With spring arriving, that can mean the need to shore up county rural roads with more gravel.
Plymouth County Engineer Tom Rohe says that gravel is becoming difficult to locate, and in short supply, and consequently the price has risen sharply. Rohe says gravel is still the best option for those roads.
“I don’t know if there is another alternative. I know the crushed concrete supply is limited. There are a lot of people who use that material around yards and buildings and it is a pretty good product for a base material around there,” Rohe says. “To get the volume and the tons that we need on the roads, we are going to continue to try to find sources in the areas where we are currently getting the material.” He says gravel is found around rivers.
Rohe says a ton of gravel was going for around $4 dollars to $4.50 five years ago.

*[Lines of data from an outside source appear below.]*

Relaxed structures from a DFT study of these cases:
- pseudomorphic Ag on Pd(110)
- Ag (Fm-3m)

They can include metastable forms and reference structures, such as a clean host or a free molecule. Learned potentials proposed many of the starting structures, and made any amorphous part.

A clean slab (Pd11, net moment 4.8 μB), relaxed in r2SCAN+rVV10 with the first 3 atoms held:
11
Lattice="2.7509 0 0 0 3.8904 0 0 0 35.8" pbc="T T F"
Pd 0 0 2
Pd 1.375 1.945 3.376
Pd 0 0 4.751
Pd 1.375 1.945 6.142
Pd 0 0 7.506
Pd 1.375 1.945 8.887
Pd 0 0 10.269
Pd 1.375 1.945 11.635
Pd 0 0 13.013
Pd 1.375 1.945 14.428
Pd 0 0 15.692

Whole layers (AgPd11, net moment 4.4 μB), relaxed in r2SCAN+rVV10 with the first 3 atoms held:
12
Lattice="2.7509 0 0 0 3.8904 0 0 0 35.8" pbc="T T F"
Pd 0 0 2
Pd 1.375 1.945 3.376
Pd 0 0 4.751
Pd 1.375 1.945 6.139
Pd 0 0 7.506
Pd 1.375 1.945 8.889
Pd 0 0 10.262
Pd 1.375 1.945 11.643
Pd 0 0 13.02
Pd 1.375 1.945 14.409
Pd 0 0 15.804
Ag 1.375 1.945 17.228

A clean slab (Pd11), relaxed in PBEsol with the first 3 atoms held:
11
Lattice="2.7403 0 0 0 3.8754 0 0 0 35.6618" pbc="T T F"
Pd 0 0 1.992
Pd 1.37 1.938 3.362
Pd 0 0 4.733
Pd 1.37 1.938 6.112
Pd 0 0 7.473
Pd 1.37 1.938 8.845
Pd 0 0 10.215
Pd 1.37 1.938 11.58
Pd 0 0 12.943
Pd 1.37 1.938 14.363
Pd 0 0 15.606

Whole layers (AgPd11), relaxed in PBEsol with the first 3 atoms held:
12
Lattice="2.7403 0 0 0 3.8754 0 0 0 35.6618" pbc="T T F"
Pd 0 0 1.992
Pd 1.37 1.938 3.362
Pd 0 0 4.733
Pd 1.37 1.938 6.11
Pd 0 0 7.474
Pd 1.37 1.938 8.848
Pd 0 0 10.213
Pd 1.37 1.938 11.587
Pd 0 0 12.957
Pd 1.37 1.938 14.341
Pd 0 0 15.722
Ag 1.37 1.938 17.136

A clean slab (Pd11), relaxed in rev-vdW-DF2 with the first 3 atoms held:
11
Lattice="2.769 0 0 0 3.916 0 0 0 36.0356" pbc="T T F"
Pd 0 0 2.013
Pd 1.385 1.958 3.398
Pd 0 0 4.782
Pd 1.385 1.958 6.177
Pd 0 0 7.552
Pd 1.385 1.958 8.938
Pd 0 0 10.322
Pd 1.385 1.958 11.701
Pd 0 0 13.079
Pd 1.385 1.958 14.511
Pd 0 0 15.778

Whole layers (AgPd11), relaxed in rev-vdW-DF2 with the first 3 atoms held:
12
Lattice="2.769 0 0 0 3.916 0 0 0 36.0356" pbc="T T F"
Pd 0 0 2.013
Pd 1.385 1.958 3.398
Pd 0 0 4.782
Pd 1.385 1.958 6.175
Pd 0 0 7.553
Pd 1.385 1.958 8.941
Pd 0 0 10.321
Pd 1.385 1.958 11.709
Pd 0 0 13.093
Pd 1.385 1.958 14.493
Pd 0 0 15.887
Ag 1.385 1.958 17.332

A clean slab (Pd11, net moment 3.5 μB), relaxed in RPBE with the first 3 atoms held:
11
Lattice="2.8144 0 0 0 3.9801 0 0 0 36.6255" pbc="T T F"
Pd 0 0 2.046
Pd 1.407 1.99 3.453
Pd 0 0 4.86
Pd 1.407 1.99 6.281
Pd 0 0 7.676
Pd 1.407 1.99 9.087
Pd 0 0 10.497
Pd 1.407 1.99 11.894
Pd 0 0 13.301
Pd 1.407 1.99 14.751
Pd 0 0 16.039

Whole layers (AgPd11, net moment 3.1 μB), relaxed in RPBE with the first 3 atoms held:
12
Lattice="2.8144 0 0 0 3.9801 0 0 0 36.6255" pbc="T T F"
Pd 0 0 2.046
Pd 1.407 1.99 3.453
Pd 0 0 4.86
Pd 1.407 1.99 6.278
Pd 0 0 7.677
Pd 1.407 1.99 9.089
Pd 0 0 10.492
Pd 1.407 1.99 11.904
Pd 0 0 13.31
Pd 1.407 1.99 14.736
Pd 0 0 16.151
Ag 1.407 1.99 17.633

Whole layers (Ag2Pd11), relaxed in PBEsol with the first 3 atoms held:
13
Lattice="2.7403 0 0 0 3.8754 0 0 0 35.6618" pbc="T T F"
Pd 0 0 1.992
Pd 1.37 1.938 3.362
Pd 0 0 4.733
Pd 1.37 1.938 6.112
Pd 0 0 7.474
Pd 1.371 1.938 8.846
Pd 0.001 0 10.219
Pd 1.371 1.938 11.584
Pd 0.001 0 12.963
Pd 1.371 1.938 14.338
Pd 0 0 15.711
Ag 1.37 1.938 17.162
Ag 0 0 18.588

Whole layers (Ag2Pd11), relaxed in rev-vdW-DF2 with the first 3 atoms held:
13
Lattice="2.769 0 0 0 3.916 0 0 0 36.0356" pbc="T T F"
Pd 0 0 2.013
Pd 1.385 1.958 3.398
Pd 0 0 4.782
Pd 1.385 1.958 6.177
Pd 0 0 7.553
Pd 1.385 1.958 8.939
Pd 0.001 0 10.326
Pd 1.385 1.958 11.706
Pd 0.001 0 13.099
Pd 1.385 1.958 14.489
Pd 0.001 0 15.88
Ag 1.385 1.958 17.344
Ag 0.001 0 18.81

Whole layers (Ag2Pd11, net moment 2.9 μB), relaxed in RPBE with the first 3 atoms held:
13
Lattice="2.8144 0 0 0 3.9801 0 0 0 36.6255" pbc="T T F"
Pd 0 0 2.046
Pd 1.407 1.99 3.453
Pd 0 0 4.86
Pd 1.407 1.99 6.281
Pd 2.814 0 7.677
Pd 1.407 1.99 9.087
Pd 2.814 0 10.498
Pd 1.406 1.99 11.9
Pd 2.813 0 13.318
Pd 1.406 1.99 14.729
Pd 2.813 0 16.146
Ag 1.406 1.99 17.637
Ag 2.813 0 19.152

Whole layers (Ag2Pd11, net moment 4.3 μB), relaxed in r2SCAN+rVV10 with the first 3 atoms held:
13
Lattice="2.7509 0 0 0 3.8904 0 0 0 35.8" pbc="T T F"
Pd 0 0 2
Pd 1.375 1.945 3.376
Pd 0 0 4.751
Pd 1.375 1.945 6.142
Pd 0 0 7.507
Pd 1.375 1.945 8.888
Pd 2.751 0 10.268
Pd 1.375 1.945 11.639
Pd 2.751 0 13.026
Pd 1.375 1.945 14.406
Pd 0 0 15.795
Ag 1.375 1.945 17.25
Ag 0 0 18.699

Whole layers (Ag2Pd11, net moment 4.3 μB), relaxed in r2SCAN+rVV10 with the first 3 atoms held:
13
Lattice="2.7509 0 0 0 3.8904 0 0 0 35.8" pbc="T T F"
Pd 0 0 2
Pd 1.375 1.945 3.376
Pd 0 0 4.751
Pd 1.375 1.945 6.142
Pd 0 0 7.508
Pd 1.375 1.945 8.888
Pd 0 0 10.268
Pd 1.375 1.945 11.64
Pd 0 0 13.027
Pd 1.375 1.945 14.404
Pd 0 0 15.807
Ag 1.375 1.945 17.207
Ag 1.375 0 19.024

Whole layers (Ag2Pd11, net moment 4.4 μB), relaxed in r2SCAN+rVV10 with the first 3 atoms held:
13
Lattice="2.7509 0 0 0 3.8904 0 0 0 35.8" pbc="T T F"
Pd 0 0 2
Pd 1.375 1.945 3.376
Pd 0 0 4.751
Pd 1.375 1.945 6.142
Pd 0 0 7.508
Pd 1.375 1.945 8.89
Pd 0 0 10.268
Pd 1.375 1.945 11.646
Pd 0 0 13.017
Pd 1.375 1.945 14.432
Pd 0 0 15.727
Ag 0 1.945 17.491
Ag 1.375 0 18.859

Whole layers (Ag2Pd11, net moment 4.5 μB), relaxed in r2SCAN+rVV10 with the first 3 atoms held:
13
Lattice="2.7509 0 0 0 3.8904 0 0 0 35.8" pbc="T T F"
Pd 0 0 2
Pd 1.375 1.945 3.376
Pd 0 0 4.751
Pd 1.375 1.945 6.142
Pd 0 0 7.508
Pd 1.375 1.945 8.89
Pd 0 0 10.266
Pd 1.375 1.945 11.648
Pd 0 0 13.012
Pd 1.375 1.945 14.44
Pd 0 0 15.721
Ag 0 1.945 17.493
Ag 0 0 19.326

Whole layers (Ag3Pd11), relaxed in PBEsol with the first 3 atoms held:
14
Lattice="2.7403 0 0 0 3.8754 0 0 0 35.6618" pbc="T T F"
Pd 0 0 1.992
Pd 1.37 1.938 3.362
Pd 0 0 4.733
Pd 1.37 1.938 6.111
Pd 0 0 7.473
Pd 1.371 1.938 8.848
Pd 0.001 0 10.213
Pd 1.371 1.938 11.587
Pd 0.001 0 12.962
Pd 1.37 1.938 14.338
Pd 0 0 15.715
Ag 1.37 1.938 17.151
Ag 2.739 0 18.661
Ag 1.369 1.938 20.117

Whole layers (Ag3Pd11), relaxed in rev-vdW-DF2 with the first 3 atoms held:
14
Lattice="2.769 0 0 0 3.916 0 0 0 36.0356" pbc="T T F"
Pd 0 0 2.013
Pd 1.385 1.958 3.398
Pd 0 0 4.782
Pd 1.385 1.958 6.176
Pd 0.001 0 7.552
Pd 1.385 1.958 8.941
Pd 0.001 0 10.321
Pd 1.386 1.958 11.709
Pd 0.001 0 13.099
Pd 1.386 1.958 14.49
Pd 0.001 0 15.883
Ag 1.386 1.958 17.333
Ag 0.001 0 18.868
Ag 1.386 1.958 20.369

Whole layers (Ag3Pd11, net moment 2.9 μB), relaxed in RPBE with the first 3 atoms held:
14
Lattice="2.8144 0 0 0 3.9801 0 0 0 36.6255" pbc="T T F"
Pd 0 0 2.046
Pd 1.407 1.99 3.453
Pd 0 0 4.86
Pd 1.407 1.99 6.279
Pd 2.813 0 7.675
Pd 1.405 1.99 9.089
Pd 2.812 0 10.492
Pd 1.405 1.99 11.902
Pd 2.812 0 13.316
Pd 1.405 1.99 14.73
Pd 2.812 0 16.148
Ag 1.405 1.99 17.628
Ag 2.813 0 19.216
Ag 1.406 1.99 20.774

Whole layers (Ag3Pd11, net moment 4.2 μB), relaxed in r2SCAN+rVV10 with the first 3 atoms held:
14
Lattice="2.7509 0 0 0 3.8904 0 0 0 35.8" pbc="T T F"
Pd 0 0 2
Pd 1.375 1.945 3.376
Pd 0 0 4.751
Pd 1.375 1.945 6.14
Pd 0 0 7.503
Pd 1.375 1.945 8.888
Pd 0 0 10.263
Pd 1.375 1.945 11.636
Pd 0 0 13.026
Pd 1.375 1.945 14.396
Pd 0 0 15.805
Ag 1.375 1.945 17.196
Ag 1.375 0 19.027
Ag 1.375 1.945 20.868

Whole layers (Ag3Pd11, net moment 4.3 μB), relaxed in r2SCAN+rVV10 with the first 3 atoms held:
14
Lattice="2.7509 0 0 0 3.8904 0 0 0 35.8" pbc="T T F"
Pd 0 0 2
Pd 1.375 1.945 3.376
Pd 0 0 4.751
Pd 1.375 1.945 6.139
Pd 2.75 0 7.504
Pd 1.374 1.945 8.889
Pd 2.749 0 10.262
Pd 1.373 1.945 11.641
Pd 2.747 0 13.024
Pd 1.371 1.945 14.406
Pd 2.746 0 15.798
Ag 1.37 1.945 17.234
Ag 2.746 0 18.758
Ag 1.37 1.945 20.237

Whole layers (Ag3Pd11, net moment 4.3 μB), relaxed in r2SCAN+rVV10 with the first 3 atoms held:
14
Lattice="2.7509 0 0 0 3.8904 0 0 0 35.8" pbc="T T F"
Pd 0 0 2
Pd 1.375 1.945 3.376
Pd 0 0 4.751
Pd 1.375 1.945 6.14
Pd 0 0 7.503
Pd 1.375 1.945 8.889
Pd 0 0 10.26
Pd 1.375 1.945 11.643
Pd 0 0 13.014
Pd 1.375 1.945 14.432
Pd 0 0 15.724
Ag 0 1.945 17.471
Ag 1.375 0 18.864
Ag 1.375 1.945 20.719

Whole layers (Ag3Pd11, net moment 4.3 μB), relaxed in r2SCAN+rVV10 with the first 3 atoms held:
14
Lattice="2.7509 0 0 0 3.8904 0 0 0 35.8" pbc="T T F"
Pd 0 0 2
Pd 1.375 1.945 3.376
Pd 0 0 4.751
Pd 1.375 1.945 6.139
Pd 0 0 7.503
Pd 1.375 1.945 8.889
Pd 0 0 10.26
Pd 1.375 1.945 11.643
Pd 0 0 13.011
Pd 1.375 1.945 14.441
Pd 0 0 15.712
Ag 0 1.945 17.473
Ag 0 0 19.331
Ag 1.375 1.945 20.735

Whole layers (Ag3Pd11, net moment 4.3 μB), relaxed in r2SCAN+rVV10 with the first 3 atoms held:
14
Lattice="2.7509 0 0 0 3.8904 0 0 0 35.8" pbc="T T F"
Pd 0 0 2
Pd 1.375 1.945 3.376
Pd 0 0 4.751
Pd 1.375 1.945 6.14
Pd 0 0 7.503
Pd 1.375 1.945 8.89
Pd 0 0 10.262
Pd 1.375 1.945 11.643
Pd 0 0 13.013
Pd 1.375 1.945 14.439
Pd 0 0 15.713
Ag 0 1.945 17.469
Ag 0 0 19.311
Ag 0 1.945 21.15

Whole layers (AgPd11, net moment 4.2 μB), relaxed in r2SCAN+rVV10 with the first 3 atoms held:
12
Lattice="2.7509 0 0 0 3.8904 0 0 0 35.8" pbc="T T F"
Pd 0 0 2
Pd 1.375 1.945 3.376
Pd 0 0 4.751
Pd 1.375 1.945 6.14
Pd 0 0 7.508
Pd 1.375 1.945 8.889
Pd 0 0 10.264
Pd 1.375 1.945 11.651
Pd 0 0 13.019
Pd 1.375 1.945 14.402
Ag 0 0 15.869
Pd 1.375 1.945 17.182

Whole layers (AgPd11), relaxed in PBEsol with the first 3 atoms held:
12
Lattice="2.7403 0 0 0 3.8754 0 0 0 35.6618" pbc="T T F"
Pd 0 0 1.992
Pd 1.37 1.938 3.362
Pd 0 0 4.733
Pd 1.37 1.938 6.111
Pd 0 0 7.476
Pd 1.37 1.938 8.85
Pd 0 0 10.217
Pd 1.37 1.938 11.597
Pd 0 0 12.96
Pd 1.37 1.938 14.33
Ag 0 0 15.788
Pd 1.37 1.938 17.084

Whole layers (AgPd11), relaxed in rev-vdW-DF2 with the first 3 atoms held:
12
Lattice="2.769 0 0 0 3.916 0 0 0 36.0356" pbc="T T F"
Pd 0 0 2.013
Pd 1.385 1.958 3.398
Pd 0 0 4.782
Pd 1.385 1.958 6.176
Pd 0 0 7.554
Pd 1.385 1.958 8.942
Pd 0 0 10.323
Pd 1.385 1.958 11.718
Pd 0 0 13.095
Pd 1.385 1.958 14.482
Ag 0.001 0 15.956
Pd 1.385 1.958 17.277

Whole layers (AgPd11, net moment 2.9 μB), relaxed in RPBE with the first 3 atoms held:
12
Lattice="2.8144 0 0 0 3.9801 0 0 0 36.6255" pbc="T T F"
Pd 0 0 2.046
Pd 1.407 1.99 3.453
Pd 0 0 4.86
Pd 1.407 1.99 6.28
Pd 0 0 7.679
Pd 1.407 1.99 9.09
Pd 0 0 10.497
Pd 1.407 1.99 11.916
Pd 0 0 13.313
Pd 1.407 1.99 14.727
Ag 0 0 16.232
Pd 1.407 1.99 17.578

“And now we are about seven and seven-and-a-half — so we’ve gone up not quite double — but we’ve probably gone up more than the average inflation rate,” according to Rohe.
He says many times the transportation costs to haul the gravel is equal to the cost of the material. Plymouth County needs thousands of tons each year.
“Just kind of a ballpark number we always try to think we put on about a 140,000 ton a year. We have just a little over a thousand miles of gravel and we average 140 tons a mile — which is where we come up with that 140,000 ton,” Rohe explains.
Rohe says sometime in the future, counties may need to haul the gravel by rail, which would mean even higher costs for obtaining gravel for the county’s rural roads. He says the road looks in good enough shape this year that they probably won’t need more gravel than normal to get them back into shape.